I realize that William Kristol's gig at the Times was probably calculated to give its other editorial choices -- this one, for instance -- seem less umbral by comparison, but this is particularly awful:
I couldn’t help but reflect that a distressingly small number of my fellow Jews seem to have given much thought at all to the fact that President Bush is one of the greatest friends the state of Israel — and, yes, the Jewish people — have had in quite a while. Bush stood with Israel when he had no political incentive to do so and received no political benefit from doing so.At Ackerman points out, it's of course demonstrably untrue that Israel's interests have been improved by its relationship with the US under Bush. (We could enlarge the argument, obviously, and wonder is Israel's interests have been served well by either of the past two administrations, but that's somewhat beside the point.) US war on Iraq -- Bush's "gift" to the world, according to Kristol -- was not a project that initially sat well with Israeli officials, who spent a good bit of effort in early 2002 trying to persuade everyone in Washington that Iran was a greater problem. So far as Israel is concerned, then one should probably question any "friendship" that works out so beautifully that you return to the transparently awful notion of launching an attack on Iran years after your best friend's idiotic war was supposed to improve your life. But since Kristol appears to have no shortage of bad foreign policies ideas, his lack of skepticism isn't surprising.

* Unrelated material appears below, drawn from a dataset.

Calculated properties

Within HSE06 on r²SCAN+rVV10 geometries, an unsupported 6-cation-layer HfO2 (100) slab cleaved from the monoclinic P21/c phase (each surface carrying 1 added HF per 27 Å²) (remark: not checked against measurements; sensitive to the arrangement of H; the k-mesh can miss a band edge) is found to have an electron affinity (from the bulk band edge, mean of both faces) of 3.44 eV. Within r²SCAN+rVV10, an unsupported 8-cation-layer Hf0.5Zr0.5O2 (110) slab cleaved from the monoclinic P21/c phase (clean (1×2) slab, Hf planes alternating with Zr planes) (remark: not checked against measurements; the k-mesh can miss a band edge) is found to have an electron affinity (from the bulk band edge, face with the higher vacuum level) of 1.83 eV and an electron affinity (from the bulk band edge, face with the lower vacuum level) of 1.79 eV. Within r²SCAN+rVV10, a free-standing (010) film of 6 cation layers cut from monoclinic (P21/c) ZrO2 (2×1 cell, bare) (remark: not checked against measurements; the k-mesh can miss a band edge) is found to have an electron affinity (from the bulk band edge, mean of both faces) of 3.94 eV. Within one-shot HSE06 on r²SCAN+rVV10 orbitals and geometries, a free-standing (10-10) film of 6 cation layers cut from wurtzite (P63mc) ZnO (2×1 cell, with 2 NH3 taken up on each face per 34 Å² cell) (remark: not checked against measurements; sensitive to the arrangement of H; the k-mesh can miss a band edge) is found to have an electron affinity (from the bulk band edge, mean of both faces) of 3.01 eV. Within r²SCAN+rVV10, a substrate-free ultrathin film of anatase-type TiO2 (parent space group I41/amd, (100) orientation, 8 cation layers) (2×1 supercell, 7 H2O adsorbed on each surface per 72 Å² cell) (remark: not checked against measurements; some molecules are loosely bound and turn easily; sensitive to the arrangement of H; the k-mesh can miss a band edge) is found to have an electron affinity (from the bulk band edge, mean of both faces) of 4.08 eV.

Kristol's strangest assertion, though, is that Bush accrued no political advantage from supporting Israel. If Kristol has in mind the political standing of the US throughout the world, I suppose he's probably right; but Bush's devotion to Israel could hardly have undermined his global reputation any more than his own independent efforts already had, so I'm not sure what the actual cost of that support would look like. But if Kristol is imagining that Bush had no domestic interest in supporting nearly every self-defeating decision made by Sharon and Olmert since 2001, he's obviously been smoking crack with David Frum. Though Bush's base is less committed to Israel itself than to a weird protestant evangelical fantasy about Israel, it's safe to assume that he'd have been gobbled alive by the right if he'd been less of an enabler -- this is why you'll find no one in the Bush administration publicly congratulating themselves for talking Israel out of bombing Iran, while every disproportionate Israeli "response" to Palestinian intransigence is greeted with an ovation of gleeful, self-satisfied hooting.